The “Best in Show — New Works by Kittitas County Juried Winners” exhibit highlights selections by Gallery One Executive Director Monica Miller from the past 10 years. The exhibit showcases the breadth and diversity of artists in the Ellensburg area, including painting, sculpture and digital manipulation. “There is lots of contemporary art being produced in an area thought of as the cowboy West,” said Gracie.

Photo courtesy of Confluence Gallery
Bobbie Halperin’s work, “First Snow” will be on exhibit.

Justin Gibbens’ images of animals and the natural world have been featured at Confluence before, but the other nine artists in the show — some with national reputations — will be new and thought-provoking for local viewers.

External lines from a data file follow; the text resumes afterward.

HSE06 gives the (010) face of LiSe4TiV (No. 8) (slab thickness = 6.9 Å) a magnetization M of 0.29 μB per atom.
mBEEF predicts that Ca3InO (Pm-3m) has a density of electronic states g(E) within roughly 0.4 eV on either side of the Fermi level of 0.511 states/eV per atom.
r²SCAN predicts that AlBa2O6Ru (No. 166) (remark: not the ground state) has a largest single-site spin moment (m_max) of 1.711 Bohr magnetons.
SevenNet-0 (machine-learned potential) gives AlNaO6TaTi (No. 146) a Hill shear modulus of 58.52 GPa, a modulus of elasticity (Hill average) of 150.1 GPa, a highest Γ-point phonon frequency of the simulation cell of 726.3 cm^-1, a mixing enthalpy with respect to R-3 NaAl2TaO6 and R-3 NaTi2TaO6 of 4.419 meV per atom, a Hill-averaged Poisson ratio of 0.282 and a polycrystalline longitudinal sound velocity of 6.057 km s⁻¹.
SevenNet-l3i5 (machine-learned potential) gives MoV11 (No. 71) (remark: without LO-TO splitting) a highest Γ-point phonon frequency of 242 cm^-1.
GGA-PBEsol predicts that the (100) face of MgO2Zn (No. 129) (slab thickness = 7.5 Å) has a CBM depth below vacuum of 3.91 eV.
r2SCAN+D3(BJ)-ATM predicts that LaO12Ta4 (No. 229) has a density of electronic states g(E) within roughly 0.4 eV on either side of the Fermi level of 0.377 states/eV per atom.
r2SCAN+D3(BJ) predicts that Hf3S5Se (Cm) has an orientationally averaged effective hole mass (harmonic average) of 0.473 mₑ.
GGA-PBEsol gives Mg3PtSi2Y3 (No. 189) a bulk modulus of 82 GPa.
BLYP predicts that In3MgSr (No. 22) has a calculated bandgap of 0.00 eV.
GGA-PBEsol gives Ni substituting for Rh in AcRhH6 (R-3m) (1 in 4) a substitution energy of 1.37 eV.
HSE06 gives I substituting for Br (site 1 of 2) in KSr2InBr6 (R3) (1 in 18) a substitution energy of 0.56 eV.
optB88-vdW gives Ir2W2PO9 (Pm) (middle pair) a density of electronic states g(E) within roughly 0.4 eV on either side of the Fermi level of 0.294 states/eV per atom.
r²SCAN gives a Cd_Ag center (next to 3 La and 6 Mg) in AgLaMg (No. 157) (1 out of 9) a density of electronic states g(E) within roughly 0.4 eV on either side of the Fermi level of 0.873 states/eV per atom.
r²SCAN gives an atomically thin sheet of Se6VZr2 a lattice constant a of 6.400 Å and a thickness d from the bottommost to the topmost atom of 3.103 Å.
HSE06 gives trirutile-type nickel tantalate a formation energy of -2.65 eV per atom.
Crystal & System & Theory & Remark & Segregation energy from its most stable site in bulk Ru (negative if bound) (most stable site) [eV] \\
\hline
Mo at the symmetric (20$\bar{2}$1)[1$\bar{2}$10] tilt GB in Ru (hcp) & solute concentration per unit boundary area: 1.39 nm⁻² & RPBE & the same calculation in r2SCAN missed its lab check & -0.19 \\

In Confluence’s Community Gallery, painter Brian Sostrom is presenting a solo exhibit called “Darkening Light.”

Sostrom’s atmospheric acrylic paintings are heavily inspired by the beauty and emptiness of nature. They’re not intended to communicate a specific perspective but instead to create what Sostrom calls an “intriguing visual poem.”

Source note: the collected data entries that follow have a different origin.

Q: What does MACE-MPA-0 (machine-learned potential) give for tetragonal Cr2Ru2N (space group #123)?
A: The average volume per atom is 11 Å³ per atom.

Task: estimate the PET-OMat-S (machine-learned potential) result for orthorhombic La3Sc (space group #44).
Answer: average volume per atom 34 Å³ per atom

Task: estimate the DFT (PBEsol) result for rhombohedral ScAlCTe (space group #160).
Answer: average volume per atom 21 Å³ per atom

Task: estimate the DFT (PBEsol) result for orthorhombic Al3GaAs2Sb2 (space group #25).
Answer: average volume per atom 26 Å³ per atom

Q: What does rigid-ion Morse (force field) give for monoclinic SnGeSi4O12 (space group #5)?
A: The average volume per atom is 12 Å³ per atom.

Task: estimate the DFT (PBEsol) result for Hf3ZrO8 (space group I-42m).
Answer: average volume per atom 11 Å³ per atom

Task: estimate the PET-MAD-S 1.6 (machine-learned potential) result for scheelite-type yttrium arsenate (space group #88).
Answer: average volume per atom 12 Å³ per atom
Experiment gives YAsO4 (I41/amd) a volume of 12.40 Å³/atom (diffraction).

Task: estimate the DFT (PBEsol) result for Cs2KRbS6 (space group Cm).
Answer: average volume per atom 30 Å³ per atom

Q: What does rVV10 give for monoclinic ZrSnS4 (space group #10)?
A: The average volume per atom is 23 Å³ per atom.

Q: What does PET-OMat-S (machine-learned potential) give for zinc-blende GaP (space group F-43m)?
A: The average volume per atom is 21 Å³ per atom.
Measurements on it find a volume of 20.24 Å³/atom (diffraction).

Task: estimate the DFT (PBE) result for orthorhombic tantala (space group #59).
Answer: average volume per atom 14 Å³ per atom
In experiments on Ta2O5 (Pmmm), the volume is 12.73 Å³/atom (diffraction).

Q: What does PET-OMat-S (machine-learned potential) give for tetragonal Hf2Al (space group #140)?
A: The average volume per atom is 20 Å³ per atom.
{"compound": "bare Ir(111)", "system": "surface Ir atom (bonded to 9 Ir, and to N of the adsorbate; level with the adsorbate-free surface's top heavy atom) beside intact adsorbed pyrrole, coverage 0.98 per nm²", "method": "r2SCAN ΔSCF on r2SCAN+rVV10 geometries", "remark": "its lab check passed, but had no case like this", "BE(Ir 4f7/2) relative to the Fermi edge with single-line experimental calibration [eV]": 60.66, "Ir 4f7/2 BE shift from the substrate signal [eV]": -0.15, "Ir 4f7/2 XPS shift due to initial-state effects, measured from the substrate's own peak [eV]": -0.25, "final-state contribution to the Ir 4f7/2 core-level shift relative to the substrate peak [eV]": 0.10}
First-principles data

compound & symmetry & expt. & functional & remark & result \\
\hline
ZrMo2O8 & C2/c & - & HSE06 & - & computed direct band gap 4.45 eV; computed E$_{gap}$ with SO coupling 4.35 eV \\
SnS$_{2}$ & #165 & SnS2 (CdI2 type (C6), P-3m1): smallest direct gap = 2.88 eV (direct transition, optical absorption) & HSE06 & - & computed direct band gap 2.40 eV \\
AlP & #136 & AlP (phase not stated): smallest direct gap = 3.62 eV (77 K) & HSE06 & - & computed direct band gap 2.56 eV \\
ReTeS & #216 & - & HSE06 & - & computed direct band gap 1.16 eV \\
CoAlO$_{3}$ & #148 & - & r2SCAN & - & computed direct band gap 2.15 eV \\
Rb3Zr2I7 & P2/m & - & HSE06 & - & computed direct band gap 0.91 eV \\
MgSb$_{2}$Te$_{4}$ & #227 & - & HSE06 & - & computed direct band gap 1.69 eV; computed E$_{gap}$ with SO coupling 1.04 eV \\
Ba$_{3}$Sr$_{9}$Bi$_{4}$Br$_{12}$ & #166 & - & HSE06 & - & computed direct band gap 1.95 eV; computed E$_{gap}$ with SO coupling 1.47 eV; crystal density 4.36 g cm⁻³; ΔE vs. competing phases 41 meV/atom \\
HgIr$_{2}$Se$_{4}$ & #11 & - & HSE06 & - & computed direct band gap 0.90 eV; computed E$_{gap}$ with SO coupling 0.87 eV \\
N$_{2}$H$_{8}$ThW$_{6}$S$_{20}$Br$_{14}$ & #2 & - & HSE06+D3 & - & computed direct band gap 3.05 eV; computed E$_{gap}$ with SO coupling 2.92 eV; crystal density 4.49 g cm⁻³; ΔE vs. competing phases 100 meV/atom \\
Sr3WO6 & P21/c & - & HSE06 & - & computed direct band gap 4.74 eV \\
Hf$_{2}$O$_{2}$SeS & #99 & - & HSE06 & - & computed direct band gap 1.80 eV \\
Li$_{2}$MgHfO$_{4}$ & #119 & - & HSE06 & - & computed direct band gap 5.45 eV \\
sulvanite-type Cu$_{3}$NbS$_{4}$ & - & - & HSE06 & - & computed direct band gap 3.12 eV \\
ScGaTe$_{3}$ & #62 & - & r2SCAN & - & computed direct band gap 0.89 eV \\
CaAl$_{2}$ThO$_{6}$ & #31 & - & HSE06 & - & computed direct band gap 6.91 eV; computed E$_{gap}$ with SO coupling 6.78 eV \\
SbO(PO4) & P4/n & - & r2SCAN+rVV10 & - & computed direct band gap 3.56 eV \\
LiInSn$_{2}$Sb$_{4}$ & #121 & - & HSE06 & - & computed direct band gap 0.37 eV \\
HfOSe & #198 & - & HSE06 & - & computed direct band gap 4.14 eV; computed E$_{gap}$ with SO coupling 3.17 eV \\
Na$_{2}$SeS$_{4}$ & #15 & - & HSE06+D3 & - & computed direct band gap 2.15 eV; crystal density 2.78 g cm⁻³ \\
Cs$_{3}$Mo$_{2}$O$_{8}$ & #15 & - & r2SCAN+U & - & computed direct band gap 1.70 eV \\
K$_{2}$CuHgInS$_{4}$ & #15 & - & HSE06 & - & computed direct band gap 2.70 eV; computed E$_{gap}$ with SO coupling 2.68 eV \\
Zn3MoN4 & P-43m & - & HSE06 & - & computed direct band gap 3.18 eV; computed E$_{gap}$ with SO coupling 2.59 eV; crystal density 5.96 g cm⁻³; ΔE vs. competing phases 34 meV/atom \\
CuBe$_{2}$GaTe$_{4}$ & #121 & - & HSE06+D3 & - & computed direct band gap 2.35 eV; computed E$_{gap}$ with SO coupling 1.26 eV; crystal density 5.80 g cm⁻³; ΔE vs. competing phases 19 meV/atom \\
SrBiSbO$_{6}$ & #149 & - & HSE06 & - & computed direct band gap 3.44 eV; computed E$_{gap}$ with SO coupling 3.33 eV \\
CuVMoO5(TeO3) & P21/c & - & HSE06 & - & computed direct band gap 2.40 eV \\
Na$_{2}$NbSbO$_{6}$ & #14 & - & HSE06 & - & computed direct band gap 4.34 eV; computed E$_{gap}$ with SO coupling 4.33 eV \\
Ca$_{2}$CdAs$_{2}$ & #36 & band gap = 1.0 eV (UV/vis absorption) & HSE06 & - & computed direct band gap 1.57 eV \\
Li$_{2}$HoYTe$_{4}$ & #10 & - & HSE06 & 4f levels left out & computed direct band gap 1.03 eV; computed E$_{gap}$ with SO coupling 0.76 eV \\
BiInF$_{8}$ & #65 & - & HSE06+D3 & - & computed direct band gap 3.31 eV; computed E$_{gap}$ with SO coupling 3.12 eV; crystal density 5.57 g cm⁻³; ΔE vs. competing phases 69 meV/atom \\
RbAsS6 & P21/m & - & r2SCAN+rVV10 & - & computed direct band gap 1.70 eV \\
Li$_{2}$Sc$_{3}$Ti$_{4}$N$_{9}$ & #12 & - & HSE06 & - & computed direct band gap 1.92 eV; crystal density 4.34 g cm⁻³; ΔE vs. competing phases 42 meV/atom \\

Calculated properties

[HSE06+D3] SrLiBO3 (P21/c): formation energy from the elements = -2.83 eV per atom
[PET-MAD (a learned potential that was trained on r²SCAN), at its own relaxed structure and not DFT's] ReSi (P213): formation energy from the elements = -0.28 eV per atom; vs expt.: formation enthalpy -10.2 kcal/mol, or -0.221 eV/atom (cubic)
[HISS] chalcopyrite AlCuS2 (I-42d), r2SCAN-optimized structure: computed band-gap energy = 3.63 eV; vs expt.: band gap 3.5 eV (optical absorption and thermoreflectance)
[RPBE] TiMnO3-I (remark: in its own antiferromagnetic order): net magnetization = 0.00 μ_B/atom
[PBE] orthorhombic Ni4B3: average volume per atom = 8.4 Å³ per atom; vs expt.: volume 8.36 Å³/atom (diffraction)
[HSEsol] Re2O7 (P212121): formation energy from the elements = -1.46 eV per atom; vs expt.: formation enthalpy -1243.5 kJ/mol, or -1.432 eV/atom (298 K)
[HSE06] SrN6 (Fddd): static dielectric constant ε_0 = 6.6; vs expt.: static permittivity 8.3
[r²SCANh] defect chalcopyrite Ga2ZnSe4: average volume per atom = 24.1 Å³ per atom
[r²SCAN+rVV10] hcp Ho (P63/mmc): elastic stiffness constant C33 = 90.4 GPa, elastic stiffness constant C44 = 29.9 GPa, elastic stiffness constant C66 = 29.4 GPa; vs expt.: C33 79.6 GPa (295 K, measured values compiled by Hearmon), C44 25.7 GPa (hcp, single crystal, 300 K)
[BLYP] AlCr2C MAX phase (P63/mmc): isotropic shear modulus = 113 GPa, Young's modulus of a randomly oriented polycrystal = 273 GPa, Poisson's ratio (polycrystalline average) = 0.204, elastic stiffness constant C11 = 302 GPa, elastic stiffness constant C12 = 62.3 GPa, elastic stiffness constant C13 = 86.0 GPa; vs expt.: shear modulus 121 GPa (ceramic), Young's modulus 282 GPa (polycrystal, parallel to compaction direction, sample density 4.94 g/cm3), Poisson's ratio 0.2
[revPBE] AlGdO3 perovskite (Pnma): high-frequency dielectric constant ε_∞ = 4.49
[optB86b-vdW] monoclinic CePO4: spin magnetic moment μ_S on the cerium atom = 0.94 Bohr magnetons
[r²SCAN0] rock-salt KBr: bulk elastic modulus = 16 GPa; vs expt.: bulk modulus 14.7 GPa (ultrasonic)
[r²SCAN+D3] cotunnite-type PbBr2: formation energy from the elements = -1.06 eV per atom; vs expt.: formation enthalpy -278.7 kJ/mol, or -0.9628 eV/atom (orthorhombic, 298 K)
[HSE06+D3] BiTlTe2 (R-3m): computed minimum direct band gap = 0.52 eV
[revPBE] AuCl3 (P21/c) (remark: it relaxed far from the starting structure): formation energy from the elements = -0.31 eV per atom; vs expt.: formation enthalpy -118 kJ/mol (monoclinic, 298.15 K)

By painting on Plexiglas with acrylics, Sostrom creates paintings with a unique, interesting texture and atmosphere that captures the mood of weather and light, said Gracie.

“Lighting and atmosphere are at the very heart of my work and, to create the brightest glow, I find myself darkening the light,” said Sostrom.

Confluence was first introduced to the art of Idaho-based painter when he submitted work for an exhibit two years ago. The gallery is excited to be able to feature more of his work in this show, she said.

The third exhibit is in the gallery’s gift shop, where “New Portraits by Tess Jenkins” will be on view. Jenkins was an artist-in-residence at the gallery last year.

Jenkins is a portrait artist with a strong background in figure drawing and a love of human anatomy, but this series takes a new approach to portraiture. The paintings are loose abstractions, with some self-portraits and some more general archetypes, said Gracie. “Jenkins focuses on the beingness of a person, rather than the exactitude of their features, to pull out their essence,” she said.

Jenkins brought her practice of Vipassana meditation into the studio, starting each session with a 30- to 60-minute meditation. “I found the experiences and sensations from these sittings began to appear in my work,” said Jenkins.

Meditation allowed her to shift from the defined sense of herself into “an open, unbounded and often confusing space,” said Jenkins. “[The figures] eventually began to seem more like apparitions in a fog than solid forms.” she said.

All three exhibits run from Sept. 30 to Nov. 11. There is an opening reception on Saturday (Sept. 30) from 4 to 8 p.m.